For the head…
While still in seminary, I went on a ski camp for boys, ages 11 to 13. It was my second ski camp, and my skiing talent was tenuous at best. Nevertheless, compared to the previous year’s trip, I was quite good; I spent more time on my skis than sprawled out in the snow.
I was accompanying the boys in the ‘intermediate’ ski-skills group. There were seven of us in our group. On the lift I would pair the boys up, and being the odd man out, I would sit with anyone the lift operators put next to me. On one lift ride, which lasted several minutes, I was sitting next to a gentleman in his 50’s.
I introduced myself, ‘Hello, I’m a student for the priesthood, and am here with a Church youth group. Nice weather.’
He replied, ‘I’m not going to Church.’
‘Well, I’d like to encourage you to go,’ I said. ‘It’s a great day for skiing.’
Then he said, ‘I’m cheating on my wife.’
I thought, ‘Wow! OK Lord, you put the two of us together for a reason.’ I knew I had a captive audience; our chair was at least 100 feet above the ground, and we still had at least three to four minutes left to go. I said something to the effect:
‘Don’t ruin your marriage. Return to your wife. God will help you to do so. You can do it. You will be glad you did.’
He was obviously struggling with a guilty conscience. I tried to encourage him gently but insistently. When we dismounted at the top of the lift, the boys were waiting somewhat impatiently for me. ‘Come on, Br. John, let’s go!’ I kept encouraging him, but he ended our conversation by saying, ‘Go away, you’re making me cry.’ I continued skiing.
This and similar experiences have convinced me that the conscience is very persistent. That is a good thing.

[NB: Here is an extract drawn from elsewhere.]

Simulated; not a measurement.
{"formula": "Ag2CoGaF7", "space_group": "Imma", "property": "phonon spectrum", "method": {"name": "harmonic phonons by finite displacements in r²SCAN+U", "program": "Our DFT code for the forces and phonopy 4.13 for the interpolation, with our own scripts for the force constants and sums", "known_error": "In our tests of r²SCAN, 11 of 136 crystals with a measured structure had an imaginary mode, and in 7 crystals whose lowest mode was at 20i to 73i cm⁻¹, VASP's lay within 9 cm⁻¹ of it."}, "notes": ["The force constants are from frozen waves at 5 distinct wavevectors, on a superlattice that is at least 14 Å across.", "The LO–TO splitting is from Born charges and ε∞ found by perturbation theory in our DFT code with PBEsol+U, on the crystal as relaxed in PBEsol+U, with a U of 3.32 eV on Co, so the longitudinal modes and the highest frequency are less sure than the rest.", "The zone's boundary is listed only where a wave doubles the cell.", "The dispersion's lines are in the reciprocal axes of the conventional cell, and run from Γ up to the wave that doubles the primitive cell. A point with * is interpolated, which is least sure for the lowest branches, and can make a real mode imaginary. At ζ = 0 the longitudinal modes have their shift for that direction. A mode with * that lies below the lowest calculated one may be the interpolation's own error.", "A negative frequency is an imaginary one.", "Wavevectors q are in the reciprocal axes of the conventional cell. After ≡ comes the shortest equivalent one.", "The remaining notes are on the crystal's structure and ground state.", "In our tests on five chlorides and bromides, the gap in r²SCAN with a U was up to 1.5 eV too narrow. We have tested no fluoride, whose gap may be several eV too narrow.", "r²SCAN+U can choose the wrong magnetic order, or give one to a crystal that really has none."], "caution": "Some of these results are doubtful; see the notes after them.", "structure": {"cell": {"a": 7.3, "b": 10.249, "c": 7.751}, "sites": [["Ag", "4a", 0, 0, 0], ["Ag", "4c", 0.25, 0.25, 0.25], ["Co", "4d", 0.25, 0.25, 0.75], ["Ga", "4b", 0, 0, 0.5], ["F", "4e", 0, 0.25, 0.8539], ["F", "8h", 0, 0.0867, 0.2812], ["F", "16j", 0.1879, 0.1155, 0.5651]], "relaxed_in": "r²SCAN+U (U = 2.3 eV on Co)", "starting_structure": "a calculated one from the Materials Cloud three-dimensional crystals database, as copied in the data set Massive Atomic Diversity"}, "values": {"has_imaginary_modes": true, "most_imaginary_frequency_cm-1": -22, "most_imaginary_at": "q = (1/2, 0, 1/2)", "highest_frequency_cm-1": 595, "optical_frequencies_at_gamma_cm-1": [-12, 9, 12, 37, 47, 52, 57, 61, 63, 64, 77, 89, 97, 106, 118, 124, 125, 130, 130, 133, 138, 147, 150, 158, 164, 165, 176, 179, 200, 209, 219, 220, 224, 227, 235, 239, 252, 254, 275, 286, 295, 297, 301, 306, 308, 325, 349, 356, 359, 376, 376, 402, 408, 439, 445, 459, 513, 523, 532, 536, 552, 563, 585], "frequencies_at_zone_boundary_cm-1": {"q = (1/2, 0, 1/2)": [-22, 13, 21, 32, 32, 45, 47, 49, 54, 65, 74, 77, 80, 86, 90, 95, 114, 116, 117, 124, 134, 136, 136, 144, 144, 151, 161, 163, 172, 180, 186, 209, 210, 223, 223, 229, 232, 254, 257, 262, 269, 270, 273, 284, 286, 295, 296, 308, 315, 331, 346, 372, 379, 387, 426, 433, 437, 442, 468, 502, 507, 532, 538, 570, 588, 592], "q = (0, 0, 1) ≡ (0, 1, 0)": [-17, 10, 26, 38, 42, 43, 51, 57, 58, 71, 76, 80, 80, 89, 95, 105, 108, 113, 116, 122, 125, 130, 135, 136, 138, 158, 171, 184, 194, 195, 195, 196, 201, 204, 231, 238, 239, 240, 245, 260, 270, 273, 278, 279, 292, 303, 309, 310, 311, 335, 338, 358, 381, 404, 416, 435, 436, 437, 453, 481, 497, 520, 575, 579, 584, 591], "q = (0, 1/2, 1/2)": [13, 23, 30, 33, 38, 46, 46, 49, 53, 54, 64, 74, 78, 94, 102, 103, 104, 112, 114, 117, 130, 133, 134, 145, 156, 161, 166, 166, 176, 179, 186, 198, 199, 209, 220, 222, 235, 248, 258, 262, 266, 268, 283, 284, 289, 303, 308, 313, 318, 330, 360, 372, 384, 384, 387, 436, 453, 459, 464, 470, 520, 537, 545, 572, 580, 585], "q = (1/2, 1/2, 0)": [15, 15, 37, 37, 48, 48, 50, 50, 62, 62, 78, 78, 80, 80, 93, 93, 103, 103, 110, 110, 135, 135, 144, 144, 149, 149, 155, 155, 180, 180, 204, 204, 213, 213, 233, 233, 236, 236, 265, 265, 267, 267, 276, 276, 298, 298, 305, 305, 318, 318, 353, 353, 395, 395, 431, 431, 442, 442, 458, 458, 529, 529, 565, 565, 585, 585]}, "dispersion_cm-1": {"(ζ, 0, 0)": {"ζ = 0": [-12, 0, 0, 0, 10, 12, 37, 47, 52, 57, 61, 63, 64, 77, 89, 104, 106, 118, 124, 125, 130, 130, 133, 138, 147, 150, 164, 165, 171, 176, 179, 200, 209, 220, 224, 227, 235, 239, 250, 252, 254, 275, 286, 295, 297, 301, 306, 308, 325, 349, 356, 375, 376, 380, 402, 408, 439, 445, 493, 513, 523, 532, 536, 563, 580, 585], "ζ = 5/12*": [-22, 12, 16, 24, 40, 48, 51, 56, 60, 63, 64, 71, 78, 88, 89, 99, 101, 102, 112, 117, 129, 129, 142, 146, 149, 155, 168, 168, 173, 176, 177, 195, 210, 225, 227, 240, 245, 248, 250, 253, 268, 271, 280, 292, 293, 297, 300, 302, 315, 335, 336, 366, 385, 406, 416, 420, 437, 447, 471, 486, 507, 531, 562, 568, 578, 593], "ζ = 1/2*": [-22, 12, 18, 25, 44, 46, 51, 55, 62, 64, 68, 74, 83, 86, 94, 100, 101, 102, 113, 114, 125, 130, 143, 149, 151, 153, 167, 174, 176, 177, 177, 195, 208, 224, 230, 240, 242, 246, 253, 258, 266, 271, 281, 292, 294, 295, 297, 304, 313, 333, 334, 363, 385, 406, 424, 427, 437, 449, 462, 477, 505, 529, 566, 570, 579, 594], "ζ = 1": [-17, 10, 26, 38, 42, 43, 51, 57, 58, 71, 76, 80, 80, 89, 95, 105, 108, 113, 116, 122, 125, 130, 135, 136, 138, 158, 171, 184, 194, 195, 195, 196, 201, 204, 231, 238, 239, 240, 245, 260, 270, 273, 278, 279, 292, 303, 309, 310, 311, 335, 338, 358, 381, 404, 416, 435, 436, 437, 453, 481, 497, 520, 575, 579, 584, 591]}, "(0, ζ, 0)": {"ζ = 0": [-12, 0, 0, 0, 9, 12, 44, 47, 52, 58, 61, 63, 64, 85, 89, 97, 106, 118, 124, 125, 130, 130, 133, 138, 147, 158, 164, 165, 174, 176, 179, 200, 209, 219, 220, 224, 227, 235, 239, 254, 272, 286, 295, 297, 301, 303, 306, 321, 325, 349, 356, 359, 375, 376, 402, 408, 439, 445, 459, 523, 532, 536, 552, 560, 563, 585], "ζ = 1/2*": [9, 16, 27, 38, 39, 47, 47, 52, 60, 60, 61, 67, 82, 87, 98, 108, 110, 111, 112, 118, 124, 129, 131, 142, 144, 147, 168, 173, 173, 186, 197, 205, 210, 211, 216, 228, 228, 247, 251, 261, 264, 272, 283, 286, 301, 307, 310, 314, 330, 340, 343, 354, 389, 390, 391, 423, 441, 448, 465, 480, 509, 540, 566, 575, 575, 583], "ζ = 1": [-17, 10, 26, 38, 42, 43, 51, 57, 58, 71, 76, 80, 80, 89, 95, 105, 108, 113, 116, 122, 125, 130, 135, 136, 138, 158, 171, 184, 194, 195, 195, 196, 201, 204, 231, 238, 239, 240, 245, 260, 270, 273, 278, 279, 292, 303, 309, 310, 311, 335, 338, 358, 381, 404, 416, 435, 436, 437, 453, 481, 497, 520, 575, 579, 584, 591]}, "(0, 0, ζ)": {"ζ = 0": [-12, 0, 0, 0, 9, 26, 37, 52, 55, 57, 61, 63, 64, 77, 89, 97, 112, 118, 124, 125, 130, 130, 133, 147, 149, 150, 158, 164, 167, 176, 179, 200, 209, 219, 220, 227, 231, 235, 239, 252, 255, 275, 294, 295, 297, 301, 306, 308, 325, 349, 359, 375, 376, 383, 402, 408, 439, 459, 486, 513, 532, 536, 540, 552, 563, 585], "ζ = 1/2*": [14, 26, 27, 27, 37, 39, 44, 45, 54, 58, 58, 76, 90, 94, 101, 102, 103, 103, 106, 128, 136, 137, 137, 139, 159, 160, 161, 164, 172, 184, 185, 200, 203, 203, 229, 230, 232, 241, 251, 254, 260, 277, 280, 284, 285, 303, 311, 316, 326, 331, 353, 373, 376, 390, 398, 422, 442, 454, 475, 499, 504, 529, 553, 572, 577, 587], "ζ = 1": [-17, 10, 26, 38, 42, 43, 51, 57, 58, 71, 76, 80, 80, 89, 95, 105, 108, 113, 116, 122, 125, 130, 135, 136, 138, 158, 171, 184, 194, 195, 195, 196, 201, 204, 231, 238, 239, 240, 245, 260, 270, 273, 278, 279, 292, 303, 309, 310, 311, 335, 338, 358, 381, 404, 416, 435, 436, 437, 453, 481, 497, 520, 575, 579, 584, 591]}}, "density_of_states": {"bin_width_cm-1": 40, "percent_of_modes": [7, 12, 11, 10, 8, 8, 9, 9, 4, 5, 3, 5, 2, 3, 5], "percent_imaginary": 0.3}, "mean_frequency_cm-1": null, "zero_point_energy_meV_per_atom": null, "vibrational_entropy_J_per_K_mol_atoms": null, "isochoric_heat_capacity_J_per_K_mol_atoms": null}, "ground_state": {"method": "r²SCAN+U", "program": "our DFT code", "energy_above_hull_meV_per_atom": 9, "magnetic_order": "antiferromagnetic"}, "notes_on_the_results": {"notes": ["There are imaginary modes at 3 of the 5 wavevectors that were calculated. The lowest calculated mode is 22i cm⁻¹ at q = (1/2, 0, 1/2). It has 52% of its kinetic energy on F and 47% on Ag. F moves furthest. So the crystal would probably distort at 0 K, unless zero-point motion prevents it. Heat can make such a structure stable, which harmonic phonons can't show.", "The optical frequencies at Γ are without the shift of the longitudinal modes, which takes none above the highest.", "The sums over the modes don't count as values, since they need every mode to be real. With every imaginary mode, which is 0.3% of all, taken as a real one of the same size, the sums over the zone give a mean frequency of 236 cm⁻¹, a zero-point energy of 43.9 meV per atom, and at 298 K an entropy of 31.3 and a heat capacity of 21.7 J/(K·mol of atoms).", "The forces are those of its calculated antiferromagnetic order at 0 K."]}, "run_times": {"this_property": ["Our DFT code, r²SCAN+U single point, 93 runs (spin-polarised): from 22 s (22 atoms, 128 k-points) to 17 min (44 atoms, 64 k-points) on 16 vCPUs, summing to 6.9 h.", "Our DFT code, PBEsol+U single point, 4 runs (22 atoms, spin-polarised): from 14 s (3×3×3 k-mesh, light settings) to 28 s (45 k-points) on 4 vCPUs (AMD EPYC), summing to 79 s.", "Our DFT code, PBEsol+U search for the lowest filling of the orbitals, 2 runs (22 atoms, 2×2×2 k-mesh, spin-polarised, light settings): 11 to 50 s each on 4 vCPUs (AMD EPYC).", "Our DFT code, PBEsol+U relaxation, 2 runs (22 atoms, spin-polarised): 19 s (45 k-points, 6 steps) and 24 s (5×5×5 k-mesh, 2 steps) on 16 vCPUs (AMD EPYC).", "Our DFT code, PBEsol+U single point with band energies, 2 runs (22 atoms, 5×5×5 k-mesh, spin-polarised): 16 s (bands at 5 k-points) and 32 s (bands at 76 k-points) on 16 vCPUs (AMD EPYC).", "Our DFT code, PBEsol+U DFPT permittivity and Born charges with their ground state (22 atoms, 75 k-points, 144-point k-mesh for the field's response in a reduced basis, spin-polarised): 12 min on 16 vCPUs (AMD EPYC).", "phonopy, phonon spectrum and thermal properties from given force constants (22 atoms): 8 s on 4 vCPUs (AMD EPYC).", "phonopy, phonon density of states from given force constants (22 atoms): 4 s on 4 vCPUs (AMD EPYC).", "phonopy, phonon dispersion from given force constants (22 atoms): 2 s on 4 vCPUs (AMD EPYC).", "Together these used 114 vCPU-hours."]}}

The Catechism of the Catholic Church states, “Deep within his conscience man discovers a law which he has not laid upon himself but which he must obey. Its voice, ever calling him to love and to do what is good and to avoid evil... For man has in his heart a law inscribed by God.... [In his] conscience… [man] is alone with God whose voice echoes in his depths.” [n. 1776].

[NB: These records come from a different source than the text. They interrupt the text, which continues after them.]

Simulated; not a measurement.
{"title": "SiHCl₃(g) → SiHCl₂* + Cl*, at two neighbouring top atoms (bare C and bare C) on otherwise H-covered 4H-SiC(000-1)", "sort": "dissociative adsorption", "process": "epitaxy on 4H-SiC from the vapour, or its doping, pretreatment or contamination", "equation": "SiHCl₃(g) → SiHCl₂* + Cl*", "surface": "H-covered 4H-SiC(000-1): the face that ends in C. Each dangling bond bears H, except at the reacting site. The site is two neighbouring top atoms (C and C), which are bare. What it costs to uncover a site isn't counted. In the equation, * marks a group on the surface.", "molecules": ["trichlorosilane"], "series": [{"series": "dissociative adsorption, as the reaction changes (crystal: 4H-SiC; face: (000-1); cover of the other sites: H; at two neighbouring top atoms (bare C and bare C))", "what_changes": "the reaction", "here": "SiHCl₃(g) → SiHCl₂* + Cl*"}, {"series": "dissociative adsorption, as the face changes (reaction: SiHCl₃(g) → SiHCl₂* + Cl*; crystal: 4H-SiC; cover of the other sites: H)", "what_changes": "the face", "here": "(000-1), at two neighbouring top atoms (bare C and bare C)"}], "method": {"slab": "The slab has 8 atomic layers, and was built at the bulk's r²SCAN+rVV10 lattice constants. Its lowest two layers are held, as is the underside's ending of H. The top's reconstruction and cover were chosen, and weren't tested against others. For this record DFT relaxed all but the 36 held atoms of the slab's 118 (Si₄₈C₄₈H₂₂), in a periodic cell of 10.65 by 10.65 Å at 120° (0.98 nm²) that is 27.5 Å high.", "dft": "Plane-wave PAW DFT in our DFT code, with a cutoff of 510 eV (around which the plane waves fade out), a 2×2 mesh of k-points shifted from Γ by 0.5 and 0.5 of a step, Gaussian smearing of 0.02 eV and a dipole correction. Each gas is one molecule in a box, at the same cutoff. Structures were converged on r²SCAN+rVV10's own forces, to 0.03 eV/Å unless a doubt says otherwise, by our optimiser, in which a learned potential only chooses the next point. Each energy is then a single point with a search for lower electronic states, magnetic ones included. The values in HSE06-D3(BJ), rev-vdW-DF2 and RPBE are such 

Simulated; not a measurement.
{"formula": "CeCmV2O8", "space_group": "I-4m2", "property": "Bader charges", "method": {"name": "r²SCAN+U (U = 1 eV on Ce and 1 eV on V), with Bader's analysis of the density", "program": "our DFT code", "known_error": "In our tests on over 100 crystals, our DFT code's and VASP's mean charges of an element differed by 0.01 e in the median, and by about 0.3 e at most, in perchlorates, where our DFT code's match a calculation with all the electrons."}, "notes": ["A Bader charge is not an oxidation state: in a salt it's usually smaller, and in an alloy it also counts how the atoms share the space.", "Our own script averages the atoms' charges, and gives any maximum of the density on a bond between two like atoms of a non-metal or metalloid to those atoms.", "The values leave out spin–orbit coupling.", "The remaining notes are on the crystal's structure and ground state.", "Nearly all the compounds of Cm from which the hull is built are copies of like elements' compounds, so a missing competing phase is likelier than usual.", "In our tests on UO₂, CeO₂ and CeF₃, the gap in r²SCAN+U was about 1 to 3 eV too narrow (against the measured gaps in Chen and Kaltsoyannis, J. Phys. Chem. C 126, 11426, 2022; Lukens et al., Chemical Science, 2023; and Itoh et al., Journal of Luminescence, 2009).", "r²SCAN+U can choose the wrong magnetic order, or give one to a crystal that really has none."], "caution": "The crystal's structure or ground state is in some doubt; see the notes after the results.", "structure": {"cell": {"a": 7.346, "c": 6.464}, "sites": [["Ce", "2a", 0, 0, 0], ["Cm", "2c", 0, 0.5, 0.25], ["V", "2b", 0, 0, 0.5], ["V", "2d", 0, 0.5, 0.75], ["O", "8i", 0.1809, 0, 0.6673], ["O", "8i", 0.3214, 0, 0.0801]], "relaxed_in": "r²SCAN+U (U = 1 eV on Ce and 1 eV on V)", "starting_structure": "a guess, made by putting other elements into another crystal's structure, with its cell estimated from like compounds, by learned potentials and a fit to DFT's volumes"}, "values": {"mean_charges_e": {"Ce": 2.25, "Cm": 2.24, "V": 2.28, "O": -1.13}, "mean_basin_volumes_Å3": {"Ce": 16.9, "Cm": 16.6, "V": 7.5, "O": 15.7}}, "ground_state": {"method": "r²SCAN+U", "program": "our DFT code", "energy_above_hull_meV_per_atom": 2, "magnetic_order": "ferromagnetic", "kind_of_order_is_decided_in_this_method": false}, "notes_on_the_results": {"notes": ["The remaining notes are on the crystal's structure and ground state.", "The magnetic order is undecided, since the lowest states are too close to rank with confidence.", "The gap depends on the order: in r²SCAN+U and on the same k-points, another state, with opposed spins and no net moment, has a gap that is 0.09 eV wider."]}, "run_times": {"this_property": ["Our DFT code, r²SCAN+U single point with Bader charges (12 atoms, 256 k-points, spin-polarised): 3.0 min on 4 vCPUs (Intel Xeon)."]}}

charge within 0.5 eV of the lowest in r²SCAN. HSE06's and rev-vdW-DF2's formation energies haven't been checked against measurements.", "r²SCAN+rVV10": {"program": "VASP, shifted towards our DFT code", "charge": 1, "energy_eV": 0.68}, "HSE06": {"program": "our DFT code", "charge": 1, "energy_eV": 0.57, "by_charge_with_fermi_level_at_valence_band_top_eV": {"+1": 0.05}}, "rev-vdW-DF2": {"program": "VASP, shifted towards our DFT code", "charge": 1, "energy_eV": 0.29}, "agreement": {"on_the_sign": "they agree", "spread_eV": 0.39, "spread_as_percent_of_the_mean_size": 76}}, "explaining_quantities": {"about": "These are for the first supercell, and the charges that came out stable, except those whose energy is only an estimate. Each functional relaxes from the last one's structure, and stops once it's predicted to gain under 8 meV more, so distances may be a few hundredths of an Å off its own minimum, or still the last one's. One k-point can split bonds that should be equal, by as much as 6% for a soft centre in a narrow gap, and so a splitting of that size doesn't show a real distortion. A guest's move off its site may be false too. Of 364 states in cubic crystals that ended on their sites in r²SCAN in two other supercells, one with four k-points, 33 lie over 0.1 Å off in a cell like this one, and three by 0.3 to 0.9 Å. Orbitals are Kohn–Sham ones at the supercell's one k-point, which misses the band edges, and count from that functional's own valence-band top with no correction for the cell's charge, so they aren't transition levels. The nearest atoms needn't all be bonded.", "host_band_edges_on_r²SCAN+rVV10's_structure_with_the_mean_potentials_aligned": {"r²SCAN+rVV10": {"valence_band_top_eV": 0.0, "conduction_band_bottom_eV": 0.74}, "HSE06": {"valence_band_top_eV": -0.17, "conduction_band_bottom_eV": 0.87}}, "host_static_permittivity_in_r²SCAN_principal_values": [13.6, 13.6, 13.6], "r²SCAN+rVV10": {"moments_and_shares": "within VASP's atomic spheres", "nearest_atoms_of_the_replaced_atom_Å": {"As": [2.62, 2.62, 2.62, 2.63]}, "by_charge": {"+1": {"no_atom_moved_in_this_functional": true, "nearest_atoms_Å": {"As": [2.4, 2.4, 2.4, 2.41]}, "guest_off_its_site_Å": 0.01, "largest_move_of_a_host_atom_Å": 0.24, "the_cell's_moment_μB": 0, "highest_filled_orbital": {"eV": -0.5, "percent_on_the_guest": 0}, "lowest_empty_orbital": {"eV": 1.76, "percent_on_the_guest": 14}}}}, "HSE06": {"moments_and_shares": "Hirshfeld's and Voronoi's, in our DFT code", "nearest_atoms_of_the_replaced_atom_Å": {"As": [2.62, 2.62, 2.62, 2.63]}, "by_charge": {"+1": {"nearest_atoms_Å": {"As": [2.4, 2.41, 2.41, 2.41]}, "guest_off_its_site_Å": 0.01, "largest_move_of_a_host_atom_Å": 0.23, "the_cell's_moment_μB": 0, "highest_filled_orbital": {"eV": -0.55, "percent_on_the_guest": 0}, "lowest_empty_orbital": {"eV": 2.14, "percent_on_the_guest": 9}}}}, "DD-RSH-CAM": {"moments_and_shares": "Hirshfeld's and Voronoi's, in our DFT code", "nearest_atoms_of_the_replaced_atom_Å": {"As": [2.62, 2.62, 2.62, 2.63]}, "by_charge": {"+1": {"no_atom_moved_in_this_functional": true, "nearest_atoms_Å": {"As": [2.4, 2.4, 2.4, 2.41]}, "guest_off_its_site_Å": 0.01, "largest_move_of_a_host_atom_Å": 0.24, "the_cell's_moment_μB": 0, "highest_filled_orbital": {"eV": -0.54, "percent_on_the_guest": 0}, "lowest_empty_orbital": {"eV": 2.19, "percent_on_the_guest": 9}}}}}, "structure": {"host": {"relaxed_in": "r²SCAN+rVV10", "relaxed_by": "our DFT code", "cell": {"a": 5.973}, "sites": [["In", "3c", 0, 0.5, 0.5], ["Al", "1a", 0, 0, 0], ["As", "4e", 0.2392, 0.2392, 0.2392]], "starting_structure": "an ordered model of a disordered alloy, made by putting other elements into a structure from the Materials Project or the Crystallography Open Database and relaxing it with the learned potential PET-OMat"}, "defect_in_r²SCAN+rVV10":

It is a universal human experience to hear that internal voice that obliges us to do good and avoid evil. It is our moral compass pointing us to the good.
As my acquaintance on the ski lift showed, conscience is usually most evident when it bothers us. It holds a person to a standard he or she did not make, and cannot easily ignore.
If, however, someone chooses to ignore their conscience, that usually entails a struggle, at least in the beginning. To ignore the conscience consistently however, will eventually weaken and deform it. The more we sin, the more blinded to it we become. Once our moral compass is broken, we can quite readily justify other behaviors: ‘Everyone does it.’ ‘It’s no big deal.’ ‘It’s not harming anything.’ Thanks be to God my friend on the lift was still struggling. He had not hardened his heart.
Therefore, to protect ourselves from becoming indifferent to evil, we have an obligation to listen to, and to form our conscience. The Church accompanies us in that effort, by faithfully communicating Christ’s moral teachings, and by offering us his forgiveness through the sacrament of Confession when we fall.
The good news is that the conscience is also resilient. St. John Paul II once said that he did not think it possible to kill off the conscience fully. Despite our efforts to ignore him, our Lord and his law continue to whisper to our hearts. Francis Thompson in his poem ‘The Hound of Heaven,’ describing just such a struggle, says it well:
I fled Him, down the nights and down the days; I fled Him, down the arches of the years; I fled Him, down the labyrinthine ways Of my own mind; and in the midst of tears I hid from Him, and under running laughter. Up vistaed hopes I sped; And shot, precipitated, Adown Titanic glooms of chasmed fears, From those strong Feet that followed, followed after. But with unhurrying chase, And unperturbèd pace, Deliberate speed, majestic instancy, They beat—and a Voice beat More instant than the Feet— 'All things betray thee, who betrayest Me'…
As for my friend from the ski lift, I pray for him daily and look forward to seeing him in heaven.